▶ PROBLEM STATEMENT
Check the three statements here against the email header about the drm/gem patch. For each, write yes if it agrees with the header or no if it does not, and quote the exact words that decide it. 1. The email is addressed to Boris Brezillon in the "To:" field. 2. The subject line labels the patch as v3. 3. The address given for Rob Clark is at oss.qualcomm.com.

▶ PAGE EXCERPT
··········

All of lore.kernel.org
 help / color / mirror / Atom feed
From: Liviu Dudau <liviu.dudau@arm.com>
To: Boris Brezillon <boris.brezillon@collabora.com>
Cc: Steven Price <steven.price@arm.com>,
	Dmitry Osipenko <dmitry.osipenko@collabora.com>,
	Maarten Lankhorst <maarten.lankhorst@linux.intel.com>,
	Maxime Ripard <mripard@kernel.org>,
	Thomas Zimmermann <tzimmermann@suse.de>,
	David Airlie <airlied@gmail.com>, Simona Vetter <simona@ffwll.ch>,
	Akash Goel <akash.goel@arm.com>, Chia-I Wu <olvaffe@gmail.com>,
	Rob Clark <robin.clark@oss.qualcomm.com>,
	Dmitry Baryshkov <lumag@kernel.org>,
	Abhinav Kumar <abhinav.kumar@linux.dev>,
	Jessica Zhang <jesszhan0024@gmail.com>,
	Sean Paul <sean@poorly.run>,
	Marijn Suijten <marijn.suijten@somainline.org>,
	linux-arm-msm@vger.kernel.org, freedreno@lists.freedesktop.org,
	dri-devel@lists.freedesktop.org, linux-kernel@vger.kernel.org
Subject: Re: [PATCH v2 2/4] drm/gem: Fix a race between drm_gem_lru_scan() and drm_gem_object_release()

··········

▶ PROVIDED RECORDS

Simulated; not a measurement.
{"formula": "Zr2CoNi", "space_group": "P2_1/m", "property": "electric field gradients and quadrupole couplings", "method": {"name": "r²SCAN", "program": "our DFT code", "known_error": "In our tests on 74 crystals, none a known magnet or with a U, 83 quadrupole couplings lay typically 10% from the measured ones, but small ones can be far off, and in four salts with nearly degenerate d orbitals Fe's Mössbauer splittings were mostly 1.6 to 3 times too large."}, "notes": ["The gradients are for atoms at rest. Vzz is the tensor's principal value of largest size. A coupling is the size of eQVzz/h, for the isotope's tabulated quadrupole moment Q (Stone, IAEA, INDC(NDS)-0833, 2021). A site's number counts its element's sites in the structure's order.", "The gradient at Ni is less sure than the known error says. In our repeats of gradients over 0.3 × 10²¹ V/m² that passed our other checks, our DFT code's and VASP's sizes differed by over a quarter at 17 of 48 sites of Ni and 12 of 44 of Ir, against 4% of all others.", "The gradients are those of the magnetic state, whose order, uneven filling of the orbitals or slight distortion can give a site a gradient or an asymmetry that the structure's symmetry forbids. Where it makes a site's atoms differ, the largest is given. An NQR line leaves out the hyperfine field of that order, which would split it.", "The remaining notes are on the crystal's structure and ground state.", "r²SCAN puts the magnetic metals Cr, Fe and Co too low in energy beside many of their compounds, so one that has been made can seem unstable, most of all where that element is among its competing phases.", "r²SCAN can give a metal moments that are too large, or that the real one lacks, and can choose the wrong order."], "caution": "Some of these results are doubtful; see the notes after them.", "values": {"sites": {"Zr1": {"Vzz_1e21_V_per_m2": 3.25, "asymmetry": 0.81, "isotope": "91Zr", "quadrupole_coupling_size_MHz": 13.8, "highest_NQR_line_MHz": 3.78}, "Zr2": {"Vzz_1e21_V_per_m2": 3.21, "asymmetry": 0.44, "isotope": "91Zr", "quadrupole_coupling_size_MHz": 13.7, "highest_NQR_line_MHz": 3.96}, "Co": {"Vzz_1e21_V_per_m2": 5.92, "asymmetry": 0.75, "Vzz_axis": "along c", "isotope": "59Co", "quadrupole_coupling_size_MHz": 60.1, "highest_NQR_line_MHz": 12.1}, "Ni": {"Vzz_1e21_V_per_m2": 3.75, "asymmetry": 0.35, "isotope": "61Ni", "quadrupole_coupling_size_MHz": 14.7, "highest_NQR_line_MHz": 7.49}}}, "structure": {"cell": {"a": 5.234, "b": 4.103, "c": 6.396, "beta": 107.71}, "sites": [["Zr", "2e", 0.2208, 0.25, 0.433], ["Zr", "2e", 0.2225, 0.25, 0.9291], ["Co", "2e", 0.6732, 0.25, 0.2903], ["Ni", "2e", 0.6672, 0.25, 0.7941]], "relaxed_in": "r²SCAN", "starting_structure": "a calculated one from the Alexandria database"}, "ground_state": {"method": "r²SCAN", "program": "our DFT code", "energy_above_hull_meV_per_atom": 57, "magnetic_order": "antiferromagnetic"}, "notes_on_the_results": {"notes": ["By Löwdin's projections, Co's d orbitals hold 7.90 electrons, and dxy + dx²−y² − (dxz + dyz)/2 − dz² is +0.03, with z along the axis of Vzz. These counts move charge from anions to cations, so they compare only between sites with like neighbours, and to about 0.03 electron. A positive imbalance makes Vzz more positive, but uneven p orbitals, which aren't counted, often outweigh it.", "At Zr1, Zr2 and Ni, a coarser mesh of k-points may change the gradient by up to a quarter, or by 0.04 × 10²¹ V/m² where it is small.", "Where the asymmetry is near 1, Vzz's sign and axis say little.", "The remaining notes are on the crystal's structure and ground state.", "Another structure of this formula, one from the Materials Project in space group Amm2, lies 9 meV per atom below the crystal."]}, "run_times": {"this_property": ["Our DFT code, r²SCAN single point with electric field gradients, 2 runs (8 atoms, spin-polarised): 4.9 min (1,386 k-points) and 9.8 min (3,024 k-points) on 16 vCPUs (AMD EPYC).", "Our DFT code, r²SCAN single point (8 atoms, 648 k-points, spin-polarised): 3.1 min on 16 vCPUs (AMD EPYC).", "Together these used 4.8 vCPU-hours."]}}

··········

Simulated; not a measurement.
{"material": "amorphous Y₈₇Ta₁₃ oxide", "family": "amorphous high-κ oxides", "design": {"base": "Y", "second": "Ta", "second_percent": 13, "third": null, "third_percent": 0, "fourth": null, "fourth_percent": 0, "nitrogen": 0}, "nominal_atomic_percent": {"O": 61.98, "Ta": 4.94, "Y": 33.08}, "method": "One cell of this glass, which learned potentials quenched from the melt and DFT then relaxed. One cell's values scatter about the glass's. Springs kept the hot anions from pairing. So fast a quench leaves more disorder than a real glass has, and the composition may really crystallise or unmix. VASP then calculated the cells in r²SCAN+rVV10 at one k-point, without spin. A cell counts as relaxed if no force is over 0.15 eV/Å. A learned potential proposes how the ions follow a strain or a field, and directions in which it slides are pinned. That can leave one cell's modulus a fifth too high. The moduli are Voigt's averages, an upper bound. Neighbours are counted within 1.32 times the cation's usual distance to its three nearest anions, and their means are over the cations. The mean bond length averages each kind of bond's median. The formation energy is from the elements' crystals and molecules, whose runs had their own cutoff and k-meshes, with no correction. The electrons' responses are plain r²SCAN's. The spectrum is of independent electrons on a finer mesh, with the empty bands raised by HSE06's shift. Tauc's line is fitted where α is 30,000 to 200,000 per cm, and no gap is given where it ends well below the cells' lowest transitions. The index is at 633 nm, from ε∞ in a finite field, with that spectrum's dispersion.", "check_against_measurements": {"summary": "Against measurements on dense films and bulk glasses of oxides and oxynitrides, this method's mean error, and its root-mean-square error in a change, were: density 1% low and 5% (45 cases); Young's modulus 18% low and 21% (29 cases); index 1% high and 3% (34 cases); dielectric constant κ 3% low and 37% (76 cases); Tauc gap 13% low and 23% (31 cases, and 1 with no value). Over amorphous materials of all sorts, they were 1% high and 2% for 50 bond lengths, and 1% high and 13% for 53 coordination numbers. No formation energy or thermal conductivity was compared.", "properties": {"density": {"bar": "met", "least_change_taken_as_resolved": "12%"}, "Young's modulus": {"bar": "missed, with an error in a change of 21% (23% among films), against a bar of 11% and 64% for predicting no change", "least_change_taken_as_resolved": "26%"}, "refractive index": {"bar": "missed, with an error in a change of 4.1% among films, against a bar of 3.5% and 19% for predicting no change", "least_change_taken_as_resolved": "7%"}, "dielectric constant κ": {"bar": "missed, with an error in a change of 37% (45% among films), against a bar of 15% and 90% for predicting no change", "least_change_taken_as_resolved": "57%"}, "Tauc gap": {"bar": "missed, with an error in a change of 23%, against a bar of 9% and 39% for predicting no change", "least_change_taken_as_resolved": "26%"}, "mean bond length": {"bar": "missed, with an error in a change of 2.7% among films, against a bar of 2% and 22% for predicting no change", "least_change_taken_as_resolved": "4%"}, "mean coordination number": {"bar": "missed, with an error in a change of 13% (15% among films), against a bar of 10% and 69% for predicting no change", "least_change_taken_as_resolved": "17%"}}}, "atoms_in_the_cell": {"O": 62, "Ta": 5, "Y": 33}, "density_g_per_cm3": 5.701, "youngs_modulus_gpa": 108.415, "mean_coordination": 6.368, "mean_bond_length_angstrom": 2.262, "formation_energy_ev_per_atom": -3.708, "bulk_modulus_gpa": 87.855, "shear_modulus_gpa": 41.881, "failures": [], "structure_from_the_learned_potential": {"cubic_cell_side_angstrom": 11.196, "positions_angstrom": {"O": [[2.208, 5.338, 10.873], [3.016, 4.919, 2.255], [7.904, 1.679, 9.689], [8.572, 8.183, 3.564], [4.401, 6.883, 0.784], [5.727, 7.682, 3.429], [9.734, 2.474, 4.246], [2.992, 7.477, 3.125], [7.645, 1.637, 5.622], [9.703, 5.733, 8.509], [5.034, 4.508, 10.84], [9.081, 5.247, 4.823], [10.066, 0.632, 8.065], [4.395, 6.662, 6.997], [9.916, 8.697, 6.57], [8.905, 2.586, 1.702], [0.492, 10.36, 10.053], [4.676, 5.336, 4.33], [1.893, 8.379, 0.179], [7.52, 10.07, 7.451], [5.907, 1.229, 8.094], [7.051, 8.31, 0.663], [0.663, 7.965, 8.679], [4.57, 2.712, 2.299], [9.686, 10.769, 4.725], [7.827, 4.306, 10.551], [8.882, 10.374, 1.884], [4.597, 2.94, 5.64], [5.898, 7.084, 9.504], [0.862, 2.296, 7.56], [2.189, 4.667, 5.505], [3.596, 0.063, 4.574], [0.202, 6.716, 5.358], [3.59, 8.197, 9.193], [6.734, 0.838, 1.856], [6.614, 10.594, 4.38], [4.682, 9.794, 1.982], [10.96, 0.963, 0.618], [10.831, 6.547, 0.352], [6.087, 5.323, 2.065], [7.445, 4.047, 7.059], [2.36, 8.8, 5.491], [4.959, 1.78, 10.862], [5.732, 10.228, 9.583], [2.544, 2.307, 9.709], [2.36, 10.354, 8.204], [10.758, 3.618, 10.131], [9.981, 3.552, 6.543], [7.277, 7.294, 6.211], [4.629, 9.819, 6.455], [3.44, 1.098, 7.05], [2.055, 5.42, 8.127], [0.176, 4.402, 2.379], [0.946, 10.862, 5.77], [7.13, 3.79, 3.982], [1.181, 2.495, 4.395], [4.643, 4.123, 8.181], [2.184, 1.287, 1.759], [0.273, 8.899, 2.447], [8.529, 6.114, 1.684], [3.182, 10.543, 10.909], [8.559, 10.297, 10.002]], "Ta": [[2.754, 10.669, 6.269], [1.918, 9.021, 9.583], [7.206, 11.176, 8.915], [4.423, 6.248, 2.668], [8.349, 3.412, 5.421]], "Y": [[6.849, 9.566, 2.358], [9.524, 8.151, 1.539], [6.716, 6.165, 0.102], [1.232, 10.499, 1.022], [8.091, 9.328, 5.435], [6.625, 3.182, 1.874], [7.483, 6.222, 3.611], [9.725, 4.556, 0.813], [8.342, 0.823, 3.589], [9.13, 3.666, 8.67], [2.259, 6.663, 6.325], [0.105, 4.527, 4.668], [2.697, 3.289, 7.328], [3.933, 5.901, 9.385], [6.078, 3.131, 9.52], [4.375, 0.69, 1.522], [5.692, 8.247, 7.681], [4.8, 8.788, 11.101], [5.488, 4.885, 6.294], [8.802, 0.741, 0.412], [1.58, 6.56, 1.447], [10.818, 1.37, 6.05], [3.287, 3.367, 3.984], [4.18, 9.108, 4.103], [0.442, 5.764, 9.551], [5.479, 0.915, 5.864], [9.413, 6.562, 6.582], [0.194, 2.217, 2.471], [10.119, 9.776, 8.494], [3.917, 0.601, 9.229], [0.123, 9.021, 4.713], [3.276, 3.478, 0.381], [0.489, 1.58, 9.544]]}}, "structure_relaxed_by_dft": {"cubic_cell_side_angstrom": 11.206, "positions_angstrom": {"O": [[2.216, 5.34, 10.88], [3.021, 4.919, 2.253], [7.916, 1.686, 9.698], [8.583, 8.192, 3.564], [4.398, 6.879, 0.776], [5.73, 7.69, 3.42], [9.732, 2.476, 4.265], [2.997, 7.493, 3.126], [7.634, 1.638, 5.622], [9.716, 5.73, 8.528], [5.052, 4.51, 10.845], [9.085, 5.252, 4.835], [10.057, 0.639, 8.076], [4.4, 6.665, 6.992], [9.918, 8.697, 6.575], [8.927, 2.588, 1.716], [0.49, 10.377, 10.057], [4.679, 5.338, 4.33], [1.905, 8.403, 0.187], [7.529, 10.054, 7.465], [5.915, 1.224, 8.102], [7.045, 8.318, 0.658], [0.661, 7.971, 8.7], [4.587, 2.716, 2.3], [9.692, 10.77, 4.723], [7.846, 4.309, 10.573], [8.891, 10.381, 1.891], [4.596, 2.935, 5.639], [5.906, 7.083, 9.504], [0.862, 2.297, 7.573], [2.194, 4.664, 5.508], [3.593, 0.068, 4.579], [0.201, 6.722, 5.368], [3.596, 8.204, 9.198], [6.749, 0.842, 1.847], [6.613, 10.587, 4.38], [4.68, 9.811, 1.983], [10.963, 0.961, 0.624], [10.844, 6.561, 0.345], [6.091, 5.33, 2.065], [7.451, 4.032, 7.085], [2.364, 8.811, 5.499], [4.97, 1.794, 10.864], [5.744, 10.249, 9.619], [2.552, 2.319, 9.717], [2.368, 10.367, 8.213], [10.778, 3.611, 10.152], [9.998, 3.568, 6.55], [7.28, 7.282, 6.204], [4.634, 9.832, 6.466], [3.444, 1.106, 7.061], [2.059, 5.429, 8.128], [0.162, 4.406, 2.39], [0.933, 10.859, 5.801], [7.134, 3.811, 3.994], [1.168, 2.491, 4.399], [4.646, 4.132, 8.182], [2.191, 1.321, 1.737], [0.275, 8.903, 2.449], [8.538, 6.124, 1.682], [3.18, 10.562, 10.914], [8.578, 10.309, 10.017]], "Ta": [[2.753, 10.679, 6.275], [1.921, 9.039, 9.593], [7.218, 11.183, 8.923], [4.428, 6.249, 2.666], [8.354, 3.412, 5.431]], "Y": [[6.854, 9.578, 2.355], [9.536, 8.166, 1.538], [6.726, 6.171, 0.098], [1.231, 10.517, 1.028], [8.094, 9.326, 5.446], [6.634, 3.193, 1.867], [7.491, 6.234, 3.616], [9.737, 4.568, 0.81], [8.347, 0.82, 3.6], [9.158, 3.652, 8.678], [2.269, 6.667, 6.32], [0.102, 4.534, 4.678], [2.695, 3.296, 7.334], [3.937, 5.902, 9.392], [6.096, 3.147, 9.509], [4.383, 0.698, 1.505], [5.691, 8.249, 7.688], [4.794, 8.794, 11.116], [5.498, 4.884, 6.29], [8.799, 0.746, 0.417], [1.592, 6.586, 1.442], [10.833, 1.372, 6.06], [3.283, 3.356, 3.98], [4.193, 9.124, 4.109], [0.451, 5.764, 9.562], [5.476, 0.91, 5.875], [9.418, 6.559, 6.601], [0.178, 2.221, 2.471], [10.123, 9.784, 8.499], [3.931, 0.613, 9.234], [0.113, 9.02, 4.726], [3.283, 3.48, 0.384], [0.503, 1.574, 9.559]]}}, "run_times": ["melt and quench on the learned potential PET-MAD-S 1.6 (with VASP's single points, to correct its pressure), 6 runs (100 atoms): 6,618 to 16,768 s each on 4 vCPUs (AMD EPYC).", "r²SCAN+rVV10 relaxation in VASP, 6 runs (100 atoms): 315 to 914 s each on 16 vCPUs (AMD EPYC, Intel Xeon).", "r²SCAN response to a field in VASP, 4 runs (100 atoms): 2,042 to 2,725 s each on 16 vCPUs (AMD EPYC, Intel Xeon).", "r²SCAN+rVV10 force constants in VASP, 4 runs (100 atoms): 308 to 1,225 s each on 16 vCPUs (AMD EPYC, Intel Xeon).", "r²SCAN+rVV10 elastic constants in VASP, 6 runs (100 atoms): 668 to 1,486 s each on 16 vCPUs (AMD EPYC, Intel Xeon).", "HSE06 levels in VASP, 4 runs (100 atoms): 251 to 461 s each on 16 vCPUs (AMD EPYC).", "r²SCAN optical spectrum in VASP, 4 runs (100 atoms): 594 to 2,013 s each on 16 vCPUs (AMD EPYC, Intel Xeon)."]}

··········

▶ FINISHED TASK
1. Yes: "To: Boris Brezillon <boris.brezillon@collabora.com>"
2. No: "[PATCH v2 2/4]"
3. Yes: "Rob Clark <robin.clark@oss.qualcomm.com>"